• Selected passage:
--- START ---
Jackson, as Trump hopes to do, expanded the powers of the presidency, and a new political party, the new Democratic party, coalesced around him in the 1820s. He was the first non-Virginia wealthy farmer or member of the Adams dynasty in Massachusetts to be elected president.

“The American public wanted a different kind of president. And there’s no question Donald Trump is a different kind of president,” Sen. Majority Leader Mitch McConnell, R-Ky., said this past week. “He’s now comparing himself to Andrew Jackson. I think it’s a pretty good, a pretty good comparison. That’s how big a change Jackson was from the Virginia and Massachusetts gentlemen who had been president of the United States for the first 40 years.”

But there are also limits to the comparison, historians say.

Unlike Jackson, who won in 1828 in a landslide, Trump lost the popular vote by nearly 3 million ballots. Jon Meacham, who wrote a 2008 biography of Jackson, “American Lion,” said Jackson was “an outsider in style but not in substance” and his outlandish public pronouncements would often be followed by hours of deep conversations and letter-writing hashing out political calculations.

“He was a wild man during the day but a careful diplomat at night,” said Meacham, who said it was too early to know whether Trump, like Jackson, “had a strategy behind his theatrics,” and whether Trump had the ability to harness the wave of populism that has swept the globe as it did in the 1820s.

“The moment is Jacksoninan but do we have a Jackson in the Oval Office?” Meacham asked.

Trump’s appropriation of Jackson came after his victory. Trump never mentioned Jackson during the campaign or discussed Jackson during a series of conversations with Meacham last spring

But it is hardly unique for a president to adopt a previous one as a historical role model.
--- END ---
According to the passage comparing Trump and Jackson, what is the title of the biography of Jackson that Jon Meacham wrote in 2008?

• Data extract:
--- START ---
When TaNb6WC4 (P3m1) is calculated with r2SCAN, the cell parameter a is 3.121 Å, the c lattice constant is 19.70 Å, the density is 9.691 g/cm³, the mean nearest-neighbour (NN) spacing is 2.182 Å, the distance from tantalum to the closest atom in its first coordination shell is 2.183 Å and the d_max from Ta to its first coordination shell is 2.183 Å.

We ran rev-vdW-DF2 on MnS2 (P-3m1) (+2.4% biaxial strain in the (0001) plane) and found that its cell parameter a is 3.398 Å, its c lattice constant is 5.229 Å, its density is 3.782 g/cm³, its mean nearest-neighbour (NN) spacing is 2.341 Å, its distance from sulfur to the closest atom in its first coordination shell is 2.341 Å and its d_max from S to its first coordination shell is 2.341 Å. Experimentally, unstrained MnS2 (hauerite, Pa-3) has a density of 3.48 g/cm³ (from X-ray cell).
--- END ---
• Task response: "American Lion"